Descriptions, Reviews, Etc.
Publisher Description:
Few American cities enjoy the likes of San Antonio's visual links with its dramatic past. The Alamo and four other Spanish missions, recently marked as a UNESCO World Heritage site, are the most obvious but there are a host of landmarks and folkways that have survived over the course of nearly three centuries that still lend San Antonio an odd and antiquated foreignness. Adding to the charm of the nation's seventh largest city is the San Antonio River, saved to become a winding linear park through the heart of downtown and beyond and a world model for sensitive urban development. San Antonio's heritage has not been preserved by accident. The wrecking balls and headlong development that accompanied progress in nineteenth-century San Antonio roused an indigenous historic preservation movement--the first west of the Mississippi River to become effective.

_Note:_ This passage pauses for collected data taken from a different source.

Simulation summary

PBE run on 4H-SiC, +1% uniaxial strain along [0001] (remark: without LO-TO splitting) finished: ω_max(Γ) = 880 cm^-1 [expt.: unstrained SiC (3-layer polytype, F-43m): highest zone-centre phonon 795 cm⁻¹ (Raman)]
rev-vdW-DF2 run on orthorhombic ordered GeS₀.₅Se₀.₅ [Pmn2₁] (remark: without LO-TO splitting) finished: ω_max(Γ) = 291 cm^-1
PBE run on orthorhombic SiO₂ [Imma], +1.6% biaxial strain in the (100) plane, other dimensions held (remark: without LO-TO splitting) finished: ω_max(Γ) = 1157 cm^-1 [expt.: unstrained SiO2 (P42/mnm): highest zone-centre phonon 966.2 cm⁻¹ (Raman)]
SevenNet-l3i5+D3(BJ) (machine-learned potential) run on hexagonal ordered W₀.₅Mo₀.₅SSe [P6̄m2], at 8 GPa (remark: without LO-TO splitting) finished: ω_max(Γ) = 447 cm^-1
PBE run on rhombohedral Sr₂NBr [R3̄m], on the lattice of Sr2NCl (remark: without LO-TO splitting) finished: ω_max(Γ) = 374 cm^-1
SevenNet-0 (machine-learned potential) run on tetragonal RhNiAl₂ [P4/mmm] (remark: without LO-TO splitting) finished: ω_max(Γ) = 372 cm^-1
SevenNet-l3i5 (machine-learned potential) run on tetragonal ordered CaZr₀.₅Ti₀.₅O₃ [P4/mmm] (remark: without LO-TO splitting) finished: ω_max(Γ) = 832 cm^-1
MACE-MPA-0 (machine-learned potential) run on orthorhombic Pb₂SnTiO₆ [Pmm2] (remark: without LO-TO splitting) finished: ω_max(Γ) = 763 cm^-1
PBEsol run on Al2PSb [R3m], -0.8% biaxial strain in the (11-20) plane (remark: without LO-TO splitting) finished: ω_max(Γ) = 421 cm^-1
MACE-MPA-0 (machine-learned potential) run on Al3P2As [P3m1] (remark: without LO-TO splitting) finished: ω_max(Γ) = 430 cm^-1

Its thrust has increased since the mid-1920s with the pioneering work of the San Antonio Conservation Society. In Saving San Antonio, Texas historian Lewis Fisher peels back the myths surrounding more than a century of preservation triumphs and failures to reveal a lively mosaic that portrays the saving of San Antonio's cultural and architectural soul. The process, entertaining in the telling, has reverberated throughout the United States and provided significant lessons for the built environments and economies of cities everywhere.